Walking helps me think through writing conundrums. Trollope and Dickens both swore by the strategy.
And it’s a lovely time of year for walking, in Victoria, if one doesn’t mind colliding with the occasional film crew.
While the cherry trees and daffodils are in bloom, the Hallmark and co. people are working on holiday productions. There is some fake snow. There are lots of scenes of cozy interiors of coffee shops.
I had to sign a release to walk through one outdoor setup, and promise not to look in the windows, since they were shooting an interior.
In recompense, I was waved towards craft services, which had very good cookies and coffee.


Hollywood magic aside, the weather is changeable enough that we can have rain, sun, and hail within a few hours.
I’ve been using that as my inspiration for trying to write more weather-influenced scenes, and to think about the weather metaphors we use for moods and relationships.
My leading man needs to be initially more sunny in disposition than I’ve made him, and then he needs to reveal himself by degrees, and with more nuance, as his essential storminess emerges.
But it’s a challenge, because I don’t write male characters very well.
The fundamental error I made in my first draft was narration.

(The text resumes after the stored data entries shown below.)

{"formula": "TiSnPt2Se8", "sg": "#156", "case": "point defect Ga_Sn, 1-in-4 replacement", "xc": "HSE06+D3(BJ)", "density of states within about 0.4 eV of the Fermi energy [states/eV per atom]": 0.137}
{"formula": "Ti4In2C", "sg": "I41/amd", "case": "Nb substituting for Ti (13-fold site), 1 in 16", "xc": "DFT (PBEsol)", "density of states within about 0.4 eV of the Fermi energy [states/eV per atom]": 0.739}
{"formula": "NbWV2S8", "sg": "#156", "case": "point defect O_i^{0}, periodic cell with 36 atoms", "xc": "r2SCAN+D3(BJ)", "density of states within about 0.4 eV of the Fermi energy [states/eV per atom]": 0.235, "spin polarization P close to the Fermi level [%]": -29.81, "cell spin magnetic moment [μB]": 8.092, "largest atomic spin magnetic moment [μB]": 0.995}
{"formula": "NbW3S7Se", "sg": "P3m1", "xc": "r2SCAN+rVV10", "density of states within about 0.4 eV of the Fermi energy [states/eV per atom]": 0.202}
{"formula": "Au2Zn3Sn2", "sg": "#194", "case": "point defect Cu_Au (11-fold site), 1-in-12 replacement", "xc": "optB88-vdW", "density of states within about 0.4 eV of the Fermi energy [states/eV per atom]": 0.323}
{"formula": "Nb6RhAu", "sg": "#200", "case": "point defect Zr_Nb, 1-in-24 replacement", "xc": "r2SCAN+SOC", "density of states within about 0.4 eV of the Fermi energy [states/eV per atom]": 0.933}
{"formula": "Sc3PtGa5", "sg": "P-62m", "case": "neutral Sc vacancy, 27-atom cell", "xc": "r2SCAN+SOC", "density of states within about 0.4 eV of the Fermi energy [states/eV per atom]": 0.321}
{"formula": "TaPt2SSe5", "sg": "#156", "xc": "DFT-LDA", "density of states within about 0.4 eV of the Fermi energy [states/eV per atom]": 0.284}
{"formula": "La8SiGe5", "sg": "I-4", "case": "neutral N interstitial, 28-atom cell", "xc": "HSE06 hybrid DFT", "remark": "doubtful: the average over energy may be far from the value at the Fermi level itself, and can even change the other way", "density of states within about 0.4 eV of the Fermi energy [states/eV per atom]": 0.376}
{"formula": "Ru2IrCuAl4", "sg": "P4/mmm", "xc": "vdW-DF3-opt1", "density of states within about 0.4 eV of the Fermi energy [states/eV per atom]": 0.319}
{"formula": "Sr2Pd4Zn3Al", "sg": "P-4m2", "case": "neutral Pd vacancy (site 1 of 3), 30-atom cell", "xc": "r2SCAN+rVV10", "density of states within about 0.4 eV of the Fermi energy [states/eV per atom]": 0.376}
{"formula": "Ru3Co3Ge2Si4", "sg": "#38", "case": "point defect Co_Ge^{0}, periodic cell with 36 atoms", "xc": "HSE06 hybrid DFT", "density of states within about 0.4 eV of the Fermi energy [states/eV per atom]": 0.236, "spin polarization P close to the Fermi level [%]": 31.05, "cell spin magnetic moment [μB]": 10.63, "largest atomic spin magnetic moment [μB]": 1.756}
{"formula": "HfTi4C5", "sg": "#87", "case": "point defect V_Ti^{0}, periodic cell with 40 atoms", "xc": "TM", "density of states within about 0.4 eV of the Fermi energy [states/eV per atom]": 0.236}
{"formula": "Y2RuNi", "sg": "#225", "case": "point defect V_Ru^{0}, periodic cell with 32 atoms", "xc": "r2SCAN meta-GGA", "density of states within about 0.4 eV of the Fermi energy [states/eV per atom]": 0.576}
{"formula": "TaGe2", "sg": "P3212", "case": "Ni substituting for Ge, 1 in 18", "xc": "HSE06 hybrid DFT", "remark": "doubtful: the average over energy may be far from the value at the Fermi level itself, and can even change the other way", "density of states within about 0.4 eV of the Fermi energy [states/eV per atom]": 0.253}
{"formula": "Ti5Ni4P4", "sg": "#2", "xc": "HSE06 hybrid DFT", "density of states within about 0.4 eV of the Fermi energy [states/eV per atom]": 0.468}
{"formula": "osmium monosilicide", "sg": "#221", "xc": "rMS-RPBEl", "density of states within about 0.4 eV of the Fermi energy [states/eV per atom]": 0.143}
{"formula": "Ir7NiSn2Ge2", "sg": "#8", "xc": "r2SCAN meta-GGA", "density of states within about 0.4 eV of the Fermi energy [states/eV per atom]": 0.625, "enthalpy of mixing ΔH_mix from the C2/m end members Ir7NiGe4 and Ir7NiSn4 [meV per atom]": 5.081}
{"formula": "Nb3CN2", "sg": "R32", "case": "Ta substituting for Nb (site 1 of 2), 1 in 24", "xc": "r2SCAN+SOC", "density of states within about 0.4 eV of the Fermi energy [states/eV per atom]": 0.350}
{"formula": "Sc4CuAuAg6", "sg": "#107", "xc": "HSEsol", "density of states within about 0.4 eV of the Fermi energy [states/eV per atom]": 0.290}
{"formula": "Mg3ScZr2", "sg": "#12", "case": "point defect V_Mg^{0} (next to 8 Mg, 2 Sc and 2 Zr), periodic cell with 36 atoms", "xc": "WC", "density of states within about 0.4 eV of the Fermi energy [states/eV per atom]": 0.968}
{"formula": "MgHf2Zr", "sg": "#99", "xc": "BLYP", "density of states within about 0.4 eV of the Fermi energy [states/eV per atom]": 0.919}
{"formula": "V3B2", "sg": "#127", "case": "point defect Cd_V (12-fold site), 1-in-18 replacement", "xc": "r2SCAN+SOC", "density of states within about 0.4 eV of the Fermi energy [states/eV per atom]": 0.395}
{"formula": "Fe3PbGe2", "sg": "#191", "xc": "PBEsol+SOC", "density of states within about 0.4 eV of the Fermi energy [states/eV per atom]": 1.071, "largest atomic spin magnetic moment [μB]": 1.231, "maximum absolute m_orb over all atomic sites [μB]": 0.042}
{"formula": "TaZn2", "sg": "#194", "case": "point defect In_Zn (6-fold site), 1-in-24 replacement", "xc": "HSE12", "density of states within about 0.4 eV of the Fermi energy [states/eV per atom]": 0.291}
{"formula": "LaZrN2", "sg": "#166", "case": "point defect C_i^{0}, periodic cell with 28 atoms", "xc": "AM05", "density of states within about 0.4 eV of the Fermi energy [states/eV per atom]": 0.249}
{"formula": "TiNbMo6", "sg": "#123", "xc": "HSE06 hybrid DFT", "density of states within about 0.4 eV of the Fermi energy [states/eV per atom]": 0.533}
{"formula": "ZrIr2Pt", "sg": "#123", "xc": "r2SCAN meta-GGA", "density of states within about 0.4 eV of the Fermi energy [states/eV per atom]": 0.497}
{"formula": "Nb10Ge7", "sg": "#162", "case": "point defect V_Ge^{0} (6-fold site), periodic cell with 34 atoms", "xc": "r2SCAN meta-GGA", "density of states within about 0.4 eV of the Fermi energy [states/eV per atom]": 0.593}
{"formula": "Y3NiAl3Ge2", "sg": "#157", "case": "point defect Ge_Al^{0}, periodic cell with 27 atoms", "xc": "r2SCAN meta-GGA", "density of states within about 0.4 eV of the Fermi energy [states/eV per atom]": 0.411}
{"formula": "RhPt5Zn6", "sg": "#10", "case": "point defect V_Zn^{0} (next to 6 Pt, 2 Rh and 4 Zn), periodic cell with 24 atoms", "xc": "r2SCAN meta-GGA", "density of states within about 0.4 eV of the Fermi energy [states/eV per atom]": 0.321}
{"formula": "HfZrCN", "sg": "P3m1", "case": "P substituting for C (site 1 of 3), 16.7% P", "xc": "HISS+SOC", "density of states within about 0.4 eV of the Fermi energy [states/eV per atom]": 0.190}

I used one first-person narrator throughout, and her perspective is so privileged that all others are subordinated. I’m re-writing with two first-person narrators (twice as many writing issues! plus the challenge of writing distinguishable female voices). And I’m writing some scenes in third person. I don’t know if this will be an improvement, but it’s different.
Recommendations for mysteries/domestic thrillers that use two female first-person narrators are most welcome.
Mine are separated in age by two decades, and fleshing out details of early 1990s undergrad culture vs early 2010s grad school experience is helping me, although there’s the risk of mistaking surface details for more substantial representation. Still, it lets me use all of the research I’d conducted recently for a failed project and set some scenes at Oxford, c. 1991, which I’m having fun with, at least for the moment.
A reading list, because I’m getting loads of help with thinking this through from people who are more experienced, knowledgeable, and, well, published:
James Scott Bell, Plot & Structure
Lee Child, ed. How to Write a Mystery: A Handbook from Mystery Writers of America
Sherry Ellis & Laurie Lamson, Now Write!: Suspense, Crime, Thriller, and Other Mystery Fiction Exercises from Today’s Best Writers and Teachers
Hallie Ephron, Writing and Selling Your Mystery Novel
Sue Grafton, Writing Mysteries
Jodie Renner, Writing a Killer Thriller
Huge thanks, too, to Sisters in Crime and Crime Writers of Canada: I’ve attended a half-dozen webinars over the past couple of months that have helped me keep pushing forward, including a terrific one by Amber Cowie on writing place.
Most of what I’ve learned comes from mystery-writing workshops with Gail Bowen and Sam Wiebe, who are brilliant teachers as well as extraordinary crime fiction authors. I need a brush-up, I think. Recommendations welcome.